From cjm at ava.com.au  Wed Oct 13 16:32:14 2004
From: cjm at ava.com.au (Chris Munchenberg)
Date: Thu, 14 Oct 2004 00:02:14 +0930
Subject: [Csv] PEP 305
Message-ID: <416D3C6E.10305@ava.com.au>

Hi,

I have been using the cvs module extensively, and find it very useful.

Ths only thing is that many of the csv files I use have headers - and 
the Dictionary Reader doesn't cope with them well. I've started using a 
slightly modified version.
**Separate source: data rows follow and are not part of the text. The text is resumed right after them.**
Computed values

PET-OMat-S (machine-learned potential) predicts that IrNi3Ag4 in R3m (remark: without LO-TO splitting) has a highest-frequency Γ mode without LO–TO splitting of 257 1/cm.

1. t-Hf0.5Zr0.5O2 (112) slab in vacuum (P42/nmc, 8 cation layers), orientation referred to a 3.6 Å × 3.6 Å × 5.2 Å cell, cation planes alternately Hf and Zr, peroxide formed by adding 3 O per 37 Å² to each face: r2SCAN+rVV10 (remark: not checked against measurements; it may have no barrier to the lower form; only metastable) distance between cation planes 1 and 2, counting from the side with the higher vacuum potential 1.768 Å, distance between cation planes 2 and 3, counting from the side with the higher vacuum potential 1.795 Å, distance between cation planes 3 and 4, counting from the side with the higher vacuum potential 1.877 Å, distance between cation planes 4 and 5, counting from the side with the higher vacuum potential 1.748 Å, distance between cation planes 5 and 6, counting from the side with the higher vacuum potential 1.856 Å, distance between cation planes 6 and 7, counting from the side with the higher vacuum potential 1.844 Å
2. free-standing (-111) slab of monoclinic (P21/c) HfO2 with 5 cation layers, biaxial strain ε = -3%, bare surfaces: r2SCAN+rVV10 (remark: not checked against measurements) distance between cation planes 1 and 2, counting inward from the surface (average of top and bottom faces) 3.231 Å, distance between cation planes 2 and 3, counting inward from the surface (average of top and bottom faces) 3.233 Å
3. free-standing (101) slab of polar orthorhombic (Pca21) ZrO2 with 8 cation layers, polar axis [001], coverage of 3 H2O per 37 Å² on each face, with 1 H⁺ per 37 Å² shifted from the positive face to the negative face: r2SCAN+rVV10 (remark: not checked against measurements) interlayer separation Δz between cation planes 1 and 2 (plane 1 at the positive polar surface) 1.654 Å, interlayer separation Δz between cation planes 2 and 3 (plane 1 at the positive polar surface) 1.913 Å, interlayer separation Δz between cation planes 3 and 4 (plane 1 at the positive polar surface) 1.791 Å, interlayer separation Δz between cation planes 4 and 5 (plane 1 at the positive polar surface) 1.838 Å, interlayer separation Δz between cation planes 5 and 6 (plane 1 at the positive polar surface) 1.821 Å, interlayer separation Δz between cation planes 6 and 7 (plane 1 at the positive polar surface) 1.840 Å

Simulation summary

Calculations on Ti6ReMoNi4 (space group I4/mmm) with SOGGA yield a cell volume per atom of 13.7 A^3/atom.

With DFT-PBEsol, we obtain for NbPt3 (space group Pm-3m, No. 221) ((001) in-plane biaxial strain of +0.5%) a cell volume per atom of 15.5 A^3/atom. When unstrained NbPt3 (P21/m) is measured, the volume is 15.35 Å³/atom (diffraction).

With PET-MAD-S 1.6 (machine-learned potential), we obtain for SrCuGe (space group P63/mmc, No. 194) ((11-20) in-plane biaxial strain of +0.8%) a cell volume per atom of 23.5 A^3/atom.

With PET-OMat-S (machine-learned potential), we obtain for Ni3PtN (space group Pm-3m, No. 221) a cell volume per atom of 11.0 A^3/atom.

With DFT-PBEsol, we obtain for GaB4P4Sb (space group Imm2, No. 44) a cell volume per atom of 14.2 A^3/atom.

With DFT (LDA), we obtain for AsSeBr (space group P21/m) a cell volume per atom of 25.0 A^3/atom.

With DFT (LDA), we obtain for CsGeSbI6 (space group P312, No. 149) (remark: doubtful: it relaxed to a cell whose proportions differ from the given one's by over 8%) a cell volume per atom of 44.3 A^3/atom.

With DFT (r2SCAN), we obtain for ordered GaSb0.5P0.5 (space group I-42d, No. 122) a cell volume per atom of 24.1 A^3/atom.

Calculations on ordered MoS0.5SeTe0.5 (space group Pm, No. 6) ((001) in-plane biaxial strain of +1%) with r2SCAN+D3(BJ) yield a cell volume per atom of 21.4 A^3/atom.

Calculations on MgScInAl (space group Pmmm, No. 47) with r2SCAN+D3(BJ)-ATM yield a cell volume per atom of 19.9 A^3/atom.

With SevenNet-l3i5 (machine-learned potential), we obtain for ordered CaCu2Te1.5Se0.5 (space group Cm, No. 8) (at 3 GPa) a cell volume per atom of 22.1 A^3/atom.

Calculations on BaN2 (space group I4/mmm, No. 139) with GAM yield a cell volume per atom of 19.5 A^3/atom. When BaN2 (C2/c) is measured, the volume is 18.39 Å³/atom (295 K, diffraction).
Calculated properties

Sr$_{2}$RuTaO$_{6}$ [#12] by r2SCAN → largest atomic moment 0.61 μB, magnetisation 0.09 T, size of the spin polarisation at Fermi level 100 %, lead of parallel spins over the best other order 40 meV per magnetic atom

Computed values

When W at the Σ13(431)[-111] symmetric tilt GB in bcc Mo (substituting for Mo, 0.99 solute atoms per nm²) is calculated with DFT (r2SCAN) (remark: the solute's site lies off the boundary plane), the closest W-Mo approach is 2.66 Å, the net atomic charge of the W solute from Bader analysis is -0.17 e and the segregation-induced normal expansion of the grain boundary, relative to the undecorated boundary is 0.00 Å.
First-principles data

rhombohedral Al₂NP (R3m, No. 160) was studied in HSE06+D3(BJ), where its calculated E_gap equals 0.27 eV. Within HSE06+D3(BJ), monoclinic ScAs₃Se₄Te₂ (Cm, No. 8) is found to have a calculated E_gap of 0.94 eV. Within GW (G0W0@HSE06), orthorhombic SrScAgS₃ (Cmcm, No. 63) is found to have a calculated E_gap of 2.85 eV. monoclinic Ca₃Mg₃N₄ (C2, No. 5) was studied in HSE06, where its calculated E_gap equals 1.69 eV.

First-principles data

HSE run on RaIrPtSe6 [#149] finished: density of states within about 0.2 eV of the Fermi level = 0.536 states/eV per atom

First-principles data

Crystal  Space group  Case  Method  Calculated band gap Eg [eV]
Mg3PtPd2  P4/mmm  (101) surface, 11.5 Å film  r2SCAN+SOC  0.0
KCl2 (010)  C2/m, No. 12  4.3 Å film  HSE06  4.3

{"compound": "ZrS5", "space_group": "Cmcm", "method": "MACE-MPA-0+D3(BJ) (machine-learned potential)", "remark": "without LO-TO splitting", "highest zone-center phonon [cm-1]": 518}
{"compound": "In2TiCl6", "space_group": "P-3m1", "method": "rev-vdW-DF2", "calculated band gap [eV]": 1.36}
{"compound": "AgScSi2", "space_group": "P4/nmm, No. 129", "method": "PBEsol", "remark": "without LO-TO splitting", "highest zone-center phonon [cm-1]": 322}
{"compound": "CrO (chromium(II) oxide)", "space_group": "P4_2/mmc, No. 131", "system": "-2.4% biaxial strain in the (001) plane, other dimensions held", "method": "PBEsol", "magnetic moment [μB/atom]": 0.00}
{"compound": "dry ice (carbon dioxide)", "method": "evGW0@PBEsol", "calculated band gap [eV]": 11.09}
{"compound": "CsCl-type GaRu", "system": "+0.75% biaxial strain in the (001) plane", "method": "PET-OMAD-S (machine-learned potential)", "remark": "without LO-TO splitting", "highest zone-center phonon [cm-1]": 219}
{"compound": "SnCrSrPbO6", "space_group": "F-43m, No. 216", "system": "on the lattice of BaSrCrSnO6", "method": "r2SCAN", "mean distance to the nearest neighbour [Å]": 2.126, "mean distance from the Pb site to its 12 nearest neighbours [Å]": 2.823}
{"compound": "PdMo", "space_group": "Pmma, No. 51", "method": "r2SCAN", "lattice constant a [Å]": 4.460, "lattice constant b [Å]": 2.718, "lattice constant c [Å]": 4.956, "density [g/cm³]": 11.18, "mean distance to the nearest neighbour [Å]": 2.718, "shortest distance from Pd to its first shell of neighbours [Å]": 2.718}
{"compound": "C24H16", "space_group": "P21", "system": "at 4 GPa", "method": "CHGNet 0.3.0+D3(BJ) (machine-learned potential)", "remark": "doubtful: it relaxed to a cell whose proportions differ from the given one's by over 8%", "volume [Å³/atom]": 7.3, "experimental value": "C24H16 (P21) at ambient pressure: volume 9.31 Å³/atom (293 K, diffraction)"}
{"compound": "Al3CuAg4", "space_group": "P2/m, No. 10", "method": "WC", "calculated band gap [eV]": 0.00}
{"compound": "InB3P3As", "space_group": "Cm", "system": "+0.5% biaxial strain in the (001) plane", "method": "r2SCAN", "longest distance from In to its first shell of neighbours [Å]": 2.443, "strain normal to the (001) plane [%]": -0.387}
{"compound": "RuO2", "space_group": "P42/mnm", "method": "PBEsol", "volume [Å³/atom]": 10.3, "experimental value": "volume 10.46 Å³/atom (diffraction)"}
{"compound": "Al5NiMn4", "space_group": "P4/mmm, No. 123", "system": "-2% biaxial strain in the (100) plane", "method": "PET-OMat-S (machine-learned potential)", "volume [Å³/atom]": 12.7}
{"compound": "In2Au3Ag3", "space_group": "C2, No. 5", "system": "+1% biaxial strain in the (001) plane", "method": "r2SCAN", "volume [Å³/atom]": 18.5}
{"compound": "Zn2Ba", "space_group": "Imma, No. 74", "method": "r2SCAN", "lattice constant a [Å]": 5.055, "lattice constant b [Å]": 8.104, "lattice constant c [Å]": 7.539, "density [g/cm³]": 5.765, "mean distance to the nearest neighbour [Å]": 2.899}
{"compound": "TaTi2SiGe5", "space_group": "C2, No. 5", "method": "optB88-vdW", "calculated band gap [eV]": 0.00}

Simulation summary

1. amorphous In-Ga-Zn oxide (In:Ga:Zn = 2:1:1), In atom (neighbours O at 2.14, 2.16, 2.19 and 2.20 Å; H at 1.95 Å; nearest metal Zn at 2.86 Å; 1.84 Å from the defect) with the most spin in its sphere at an O vacancy holding one H (charge 0; as H on metal; the missing O was bonded to 3 In and 1 Zn; nearest metals In at 1.8 Å, Zn at 2.1 Å, In at 2.2 Å, In at 2.4 Å and Ga at 3.3 Å): LAK on r²SCAN geometries (remark: a learned potential made the glass; it may ionize in a larger cell; this form is never the stable one in HSE06) integrated s spin density within the atom's PAW sphere 0.057 electrons, atomic p spin population (PAW sphere) 0.067 electrons, d component of the site-projected spin magnetisation (PAW sphere) 0.014 electrons
2. C-type yttrium oxide, substitutional C impurity at the Y site (C_Y), Wyckoff position 24d, coordinated by 6 O at an average distance of 2.28 Å: DD-RSH-CAM (remark: the host's gap may be too wide; this method missed its lab check) charge-state transition level (+1/−1) referenced to the VBM 4.87 eV, charge-state transition level (+1/−1) under the CBM 2.21 eV
3. reaction MoF* + H* → Mo* + HF* on Mo/Si-terminated tetragonal MoSi2(110): harmonic transition-state theory on r²SCAN+rVV10//rev-vdW-DF2 (remark: the same calculation in rev-vdW-DF2 missed its lab check on barriers; the saddle is only one stage's, and another may be higher; DFT didn't follow the whole path) base-10 logarithm of the per-site forward rate constant in s⁻¹ at 200 °C and unit coverages -8.1, base-10 logarithm of the per-site forward rate constant in s⁻¹ at 300 °C and unit coverages -4.4, base-10 logarithm of the per-site forward rate constant in s⁻¹ at 400 °C and unit coverages -1.8, lg(k_rev/s⁻¹) at 300 °C, site-normalised, unit coverages 11.7
4. Ru(acac) adsorbed on Ru(0001), acac: acetylacetonate: RPBE//rev-vdW-DF2 (remark: the same calculation in rev-vdW-DF2 missed its lab check) formation energy relative to Ru(s), CH4(g), H2O(g) and H2(g) 6.80 eV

compound	system	theory	remark	quadrupole coupling C_Q of ⁶⁷Zn [MHz]
amorphous InGaZnO4 (a-InGaZnO4)	Zn atom (bonded to 5 O; 3.53 Å from the defect) at an O vacancy holding one H (charge -1; as H on metal; the missing O was bonded to 3 In and 1 Ga; nearest metals Ga at 1.5 Å, Zn at 1.9 Å, Ga at 2.2 Å, Zn at 3.2 Å and Ga at 3.3 Å)	HSE06 on r²SCAN geometries	such values missed their lab check; a learned potential made the glass; metals trap two of the electrons, and in HSE06 such forms are almost never as stable as charge +1	28.4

DFT results

Compound; Space group; Case; Method; CBM depth below vacuum [eV]
(100) BiSO surface; I4/mmm; 3.9 Å thick film; HSE06; 3.17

| compound | space group | case | method | result |
|---|---|---|---|---|
| NaCaTlGe | F-43m, no. 216 | - | r2SCAN | density 5.645 g/cc; nearest-neighbor distance averaged over all atoms 3.191 angstrom; unit-cell parameter a 7.369 angstrom; mean bond length between the Ge site and its 8 nearest neighbours 3.191 angstrom |
| NdSH | P4/nmm, no. 129 | - | HSE06+SOC | computed band gap 0.24 eV |
| Pu2Rh2In | P4/mbm | +3% shear strain between [110] and [001] | PBEsol | computed band gap 0.00 eV |
| Ni5GaP | P4/mmm | -2% biaxial strain in the (100) plane | HSE03 | electronic DOS in a window of about ±0.2 eV centered on the Fermi energy 0.107 states/eV per atom; energy difference ΔE with respect to the unstrained lattice 9.011 meV atom⁻¹; average in-plane stress (tensile positive) -6.729 GPa |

Calculated properties

single Cu adatom at an A-type step on Cu(111) with Al in every other edge site | PBEsol (remark: the same calculation in r2SCAN+rVV10 missed its lab check on metal adatoms; the added element's arrangement is assumed) | energy change on adsorbing a free atom at the step's foot (negative if bound): -3.853 eV
single Cu adatom at a densely packed step edge of Ir(100) | r²SCAN+rVV10 (remark: this method missed its lab check on metal adatoms) | energy change on adsorbing a free atom at the step's foot (negative if bound): -4.686 eV
single Rh adatom at an A-type step on Rh(111) with Cu in every other edge site | RPBE (remark: the same calculation in r2SCAN+rVV10 missed its lab check on metal adatoms; the added element's arrangement is assumed) | energy change on adsorbing a free atom at the step's foot (negative if bound): -4.582 eV
single Mo adatom at a close-packed Mo(110) step with Ru occupying half of the edge sites in alternation | PBEsol (remark: the same calculation in r2SCAN+rVV10 missed its lab check on metal adatoms; the added element's arrangement is assumed) | energy change on adsorbing a free atom at the step's foot (negative if bound): -6.496 eV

DFT results

RPBE//r2SCAN+rVV10 gives the reaction AlBr* + 2 F* → Al vacancy + AlF2Br(g) at a top Al atom (originally bonded to 3 O and 3 F) on fluorinated α-phase Al2O3(0001) with 15.3 F per square nanometre (in-plane supercell area: 1.37 nm2) (remark: not checked against measurements) a ΔE_des of the etch product of 1.02 eV. rev-vdW-DF2//r2SCAN+rVV10 gives the reaction Hf(hfac)3* + F* → Hf vacancy + HfF(hfac)3(g) at a top Hf atom (originally bonded to 5 F and 1 O) on non-crystalline HfO2 with 6.7 F atoms per square nanometre (in-plane supercell area: 1.19 nm2) (remark: not checked against measurements; a state may be metastable; crowded by its periodic images; one patch of a glass that a learned potential made; the surface is metastable, as it has a lower form) a ΔE_des of the etch product of 3.30 eV. r2SCAN+rVV10 gives the reaction ZrBr2* + 2 F* → Zr vacancy + ZrF2Br2(g) at a top Zr atom (originally bonded to 6 F) on β-ZrF4(-111) (1.80 nm² cell) (remark: not checked against measurements; a state may be metastable) a ΔE_des of the etch product of 2.27 eV. HSE06-D3(BJ)//r2SCAN+rVV10 gives the reaction Hf(Me2amd)* + 3 F* → HfF3(Me2amd)(g) (Me2amd = N,N'-dimethylacetamidinate) at the added Hf atom (originally bonded to 6 F) on HfF4(100) carrying one additional HfF4 formula unit (in-plane supercell area: 1.52 nm2) (remark: not checked against measurements) a ΔE_des of the etch product of 2.51 eV. r2SCAN+rVV10 gives the reaction Al(HCOO)3* → Al vacancy + Al(HCOO)3(g) at a top Al atom (originally bonded to 5 F) on glassy AlF3 (in-plane supercell area: 1.39 nm2) (remark: not checked against measurements; one site of one small amorphous model) a ΔE_des of the etch product of 4.42 eV. RPBE//r2SCAN+rVV10 predicts that the reaction Zr(hfac)2* + 2 F* → ZrF2(hfac)2(g) at the added Zr atom (originally bonded to 6 F) on β-ZrF4(100) with one added ZrF4 unit (1.54 nm² cell) (remark: not checked against measurements) has a ΔE_des of the etch product of -0.77 eV. r2SCAN+rVV10 gives the reaction Ga(CH3)2* + F* → Ga vacancy + GaF(CH3)2(g) at a top Ga atom (originally bonded to 3 F and 2 O) on fluorinated β-Ga2O3(010), θ(F) = 11.6 nm⁻² (in-plane supercell area: 1.37 nm2) (remark: not checked against measurements; a state may be metastable; the surface is metastable, as it has a lower form) a ΔE_des of the etch product of 3.22 eV. r2SCAN+rVV10 predicts that the reaction Ni(THF)* + 2 Cl* → Ni vacancy + NiCl2(THF)(g) at a top Ni atom (originally bonded to 5 Cl) on NiCl2(10-14) (1.44 nm² cell) (remark: not checked against measurements) has a ΔE_des of the etch product of 3.46 eV.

Feel free to do whatever - use it or delete 
it immediately from your inbox.

Chris Munchenberg.
================================================================

from csv import reader

class MyDictReader:
    def __init__(self, f, fieldnames = None, restkey=None, restval=None,
                 dialect="excel", *args, **kwds):
        f.seek(0)
        self.reader = reader(f, dialect, *args, **kwds)
        self.f = f
        if fieldnames:
            self.fieldnames = fieldnames    # list of keys for the dict
        else:
            self.fieldnames = self.reader.next() # use header row as 
keys for the dictionary
        self.restkey = restkey          # key to catch long rows
        self.restval = restval          # default value for short rows

    def __iter__(self):
        return self

    def next(self):
        row = self.reader.next()
        # unlike the basic reader, we prefer not to return blanks,
        # because we will typically wind up with a dict full of None
        # values
        while row == []:
            row = self.reader.next()
        d = dict(zip(self.fieldnames, row))
        lf = len(self.fieldnames)
        lr = len(row)
        if lf < lr:
            d[self.restkey] = row[lf:]
        elif lf > lr:
            for key in self.fieldnames[lr:]:
                d[key] = self.restval
        return d

    def reset(self):
        self.f.seek(0)
        self.f.readline()


From skip at pobox.com  Sun Oct 17 15:51:39 2004
From: skip at pobox.com (Skip Montanaro)
Date: Sun, 17 Oct 2004 08:51:39 -0500
Subject: [Csv] PEP 305
In-Reply-To: <416D3C6E.10305@ava.com.au>
References: <416D3C6E.10305@ava.com.au>
Message-ID: <16754.30955.440451.414391@montanaro.dyndns.org>


    Chris> Ths only thing is that many of the csv files I use have headers -
    Chris> and the Dictionary Reader doesn't cope with them well. 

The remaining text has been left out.